Saturday, December 6, 2008

Diary of the Dead: If I'm sick of zombies, why did I watch this?

Hey, anyone who likes to complain about/defend/contemplate the writing of Mark Millar might be interested in this post on A Trout in the Milk.  It's long and meandering, as Plok(or Pillock, if that's what he's calling himself these days)'s writing often is, but it's really a pretty fascinating look at what makes Millar's work so compelling.  I would say that when Millar is good, he writes really, really enjoyable comics, but he can also make some pretty terrible ones, and the post examines why that is.  Interesting stuff.

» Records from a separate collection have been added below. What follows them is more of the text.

Computed values

* Ti2N2O (Cmc21), (110) surface, 15.4 Å film: PBE (remark: doubtful: it includes the strain energy of another functional's geometry) surface energy 1.13 J/m²
* ilmenite KSbO3 (11-20), 8.2 Å film: PBE surface energy 0.59 J/m²
* Mg2ZnO3 (001) (Immm), 9.1 Å film: WC (remark: doubtful: it includes the strain energy of another functional's geometry) surface energy 2.32 J/m²
* CoFe (11-20) (R-3m), 7.4 Å film: MACE-MPA-0 (machine-learned potential) surface energy 2.37 J/m²
* rock-salt CdO (110), 10.1 Å film: PBE surface energy 1.14 J/m² [measured: CdO (Fm-3m): mean surface energy 0.5 J/m² (rough surface enthalpy from heat of dissolution of powder, heat of solution calorimetry)]
* NiAs-type MgTe (10-10), 7.3 Å film: LDA surface energy 0.53 J/m²
* PtPdMg2 (010) (C2/m), 7.5 Å film: PET-MAD-S 1.6 (machine-learned potential) surface energy 1.31 J/m²
* Zr3WRu2Si3 (010) (Amm2), 17.7 Å film: PET-MAD-S 1.6 (machine-learned potential) surface energy 2.56 J/m²
* Cs2Ga2Br3Cl3 (110) (Fmm2), 11.3 Å film: PBEsol surface energy 0.18 J/m²
* pyrite-type PtBi2 (001) (Pa-3), 3.4 Å film: PET-OMat-S (machine-learned potential) surface energy 0.53 J/m²
* NiAs-type PtSn (10-10) (P63/mmc), 14.3 Å film: r2SCAN surface energy 1.02 J/m²
* Cd2ZnTe3 (11-20) (P3m1), 4.6 Å film: PET-MAD-S 1.6+D3(BJ) (machine-learned potential) surface energy 0.34 J/m²
* CSi3 (P3m1), (11-20) surface, 3.4 Å film: LDA (remark: doubtful: it includes the strain energy of another functional's geometry) surface energy 0.75 J/m²
* Ba2YTaO6 (110) (Fm-3m), 9.0 Å film: PBE surface energy 1.27 J/m²
* VIr3 (I4/mmm), (100) surface, 9.5 Å film: PET-MAD-S 1.6 (machine-learned potential) surface energy 3.30 J/m²
* WC-type NbN (11-20), 5.8 Å film: rev-vdW-DF2 (remark: doubtful: it includes the strain energy of another functional's geometry) surface energy 3.28 J/m²
* Os (0001) (P63/mmc), 13.0 Å film: PBE surface energy 2.97 J/m²
* GeSi2N4 (010) (P21/m), 7.4 Å film: PET-OMat-S (machine-learned potential) surface energy 2.41 J/m²
* In2AlAsSb2 (11-20) (P3m1), 4.5 Å film: PBE surface energy 0.34 J/m²
* Nb2W3Mo2 (C2/m), (001) surface, 14.0 Å film: r2SCAN (remark: doubtful: it includes the strain energy of another functional's geometry) surface energy 3.79 J/m²
* orthorhombic YCrO3 (001), 7.8 Å film: LDA (remark: not the ground state; doubtful: it includes the strain energy of another functional's geometry) surface energy 1.97 J/m²
* Pb2SnSe3 (100) (I4/mmm), 6.4 Å film: LDA (remark: doubtful: it includes the strain energy of another functional's geometry) surface energy 0.63 J/m²
* MgZn3S2Se2 (P3m1), (11-20) surface, 3.9 Å film: MACE-MPA-0 (machine-learned potential) surface energy 0.25 J/m²
* Ni3In2Bi2 (001) (C2/m), 10.4 Å film: SevenNet-l3i5 (machine-learned potential) surface energy 0.52 J/m²
* B20 NiSi (P213), (001) surface, 9.0 Å film: r2SCAN (remark: doubtful: it includes the strain energy of another functional's geometry) surface energy 1.00 J/m²
* bcc Ta (001), 16.6 Å film: PET-OMat-S (machine-learned potential) surface energy 2.50 J/m² [measured: Ta (bcc, Im-3m): mean surface energy 2.8 J/m²]
* MoN (101) (I4/mmm), 11.0 Å film: LDA (remark: doubtful: it includes the strain energy of another functional's geometry) surface energy 2.34 J/m²
* B2 ZrRu (110) (Pm-3m), 9.1 Å film: MACE-MPA-0 (machine-learned potential) surface energy 1.86 J/m²
* β-Si3N4 (0001), 7.3 Å film: non-SCC DFTB (tight binding) surface energy 1.63 J/m² [measured: Si3N4 (phase not stated): mean surface energy 1.8 J/m² (powder, clean, not oxidised)]
* zinc-blende CdS (110) (F-43m), 18.5 Å film: LDA surface energy 0.60 J/m²
* RuCuAl4 (11-20) (R-3m), 4.1 Å film: SevenNet-l3i5 (machine-learned potential) surface energy 1.30 J/m²
* InSn (C2/m), (010) surface, 5.7 Å film: AM05 (remark: doubtful: it includes the strain energy of another functional's geometry) surface energy 0.38 J/m²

And what the hell, how about a short movie review:

Diary of the Dead
Directed by George Romero
2008, United States



So why did I watch this again?  I don't hate the zombie genre, but with the proliferation of poor-quality zombie movies (I see tons of terrible-looking straight-to-DVD pictures on the shelves at Blockbuster), comics (can Marvel Zombies just disappear already?), books (I do want to read World War Z though), and whatnot (like this ugly bit of business) out there, I'm kind of sick of the whole thing.  But while I did hear that this movie was not very good, I still want to give George Romero a chance, since he started the whole thing.  And while it mostly lived up to its reputation, there were definitely some good moments that made it worth watching, even if it's definitely the worst of Romero's zombie pictures.

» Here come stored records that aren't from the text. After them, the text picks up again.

DFT results

WSi15C16 (I-43m) was studied in HSE06 hybrid DFT, where its computed E_g equals 0.60 eV. Na4UMo4O16 (I4_1/a) was studied in HSE06 hybrid DFT, where its computed E_g equals 2.97 eV. TlMg8Sb7F40 (P1) (no spin) was studied in r2SCAN meta-GGA, where its computed E_g equals 2.60 eV. Within HSE06 hybrid DFT, Cs3AuGe4 (Pmmn) is found to have a computed E_g of 1.34 eV. Within HSE06 hybrid DFT, ZnSnAsP (I212121) is found to have a computed E_g of 1.20 eV. Within G0W0 with spin-orbit coupling, W3MoSe8 (P-6m2) is found to have a computed E_g of 1.30 eV. Within G0W0 with spin-orbit coupling, ZrMo2O8 (C2/c) is found to have a computed E_g of 4.79 eV. ramsdellite TiO2 (no spin) was studied in r²SCAN+U, where its computed E_g equals 3.05 eV. Measurements on TiO2 (TiO2(B)) find a band gap of 3.0 eV (n-type). Within HSE06 hybrid DFT, ZrSn(BO3)2 (R-3) is found to have a computed E_g of 4.63 eV. Within r²SCANh, Ag16BiCu8P7S32 (I-4) is found to have a computed E_g of 1.11 eV. Within HSE06 hybrid DFT, PdN6O14 (P2_1/c) is found to have a computed E_g of 2.08 eV. Within HSE06 hybrid DFT, Sn2Ge2O7 (P-1) is found to have a computed E_g of 3.09 eV.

wolframite-type MgWO4 in P2/c, gap: HSE06, wavelength: 589, thickness: 500; an independent-particle absorption spectrum (r2SCAN+U, shifted to HSE06's gap); theoretical height of the onset of absorption above the band gap: 0.07 eV; refractive index at 589 nm: 2.14; birefringence at 589 nm: 0.111; vs expt.: refractive index = 1.988 (at 633 nm, least principal value, prism coupler)
scheelite-type BaMoO₄ in I4₁/a, no. 88, gap: HSE06, wavelength: 589, thickness: 500; an independent-particle absorption spectrum (r2SCAN+U, shifted to HSE06's gap); theoretical height of the onset of absorption above the band gap: 0.10 eV; refractive index at 589 nm: 1.98; birefringence at 589 nm: 0.032
V2O3 in C2/c, gap: own, wavelength: 589, thickness: 500; r2SCAN+U; theoretical height of the onset of absorption above the band gap: 0.10 eV; theoretical Kane energy of the transition across the least direct gap: 0.14 eV; refractive index at 589 nm: 2.45; birefringence at 589 nm: 0.509
cubic Mg₃NiO₄ in Pm3̄m, no. 221, gap: HSE06, wavelength: 589, thickness: 500; an independent-particle absorption spectrum (r2SCAN+U, shifted to HSE06's gap); theoretical height of the onset of absorption above the band gap: 0.40 eV; refractive index at 589 nm: 1.85; birefringence at 589 nm: 0.000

The thing with this one is that rather than making the social commentary understated, as in his previous films, this one puts it front and center, not only having characters obviously discuss the themes of a media-saturated culture and the distancing effect of being behind a camera or staring at a TV or computer monitor, but even calling extra attention to itself by having an obnoxious voiceover explain those themes to us again repeatedly throughout the film.  The conceit here, taking a page from movies like The Blair Witch Project or Cloverfield, is that some film school students are shooting a movie during the outbreak of the zombie apocalypse, and the director decides that it's important to keep filming and documenting everything that is happening, so what we see throughout the movie is everything that was recorded by the cameras.  His girlfriend is the one who ends up putting the whole thing together at the end (as she informs us at the beginning), so she's the one responsible for the egregious voiceover ranting and tiresome montages editing together scenes of real-life violence that show us how desensitized we are to everything around us because we're so steeped in media.  Or something like that; it gets so tiresome, by the end of the movie I was kind of tuning out whenever she started talking.

But the thing is, as stupid as this is, it kind of works as a parody of pretentious student films, and the way college-age kids think their philosophizing is so important, man.  It even works in the context of the film; when the students argue about the camera being on and how fucked up everything is, it sounds like the real conversations that kind of people would have.  Even their professor who tags along fits the bill; he's used to students listening attentively as he natters on about dumb academic subjects.  It would work better if these people were better actors, but it's still not a bad inherent concept.  The problem is that it gets deathly boring; if it seemed a bit more knowing about its own pretentiousness, I might be more inclined to give it a pass, but as it is, the film seems to take itself at face value, making for a blurry-eyed night after all the eye-rolling that takes place.

Still, there are some nice Romero moments, like when the kids encounter an Amish deaf man who blows up some zombies with a stick of dynamite and stands there holding a sign that says "I'm Samuel, hello" while body parts rain down on him.  Or a gruesome death involving hydrochloric acid; that was pretty cool.  I could have done without the meta-commentary about how zombies should move slow though; that sort of thing should really stay on message boards.

So, yeah, if you've heard that the movie isn't very good, you heard right.  But if you like Romero, it's worth checking out with the knowledge that there are some good moments sprinkled in here and there amidst the pretentiousness.  Just don't expect another Dawn of the Dead, and you'll be all right.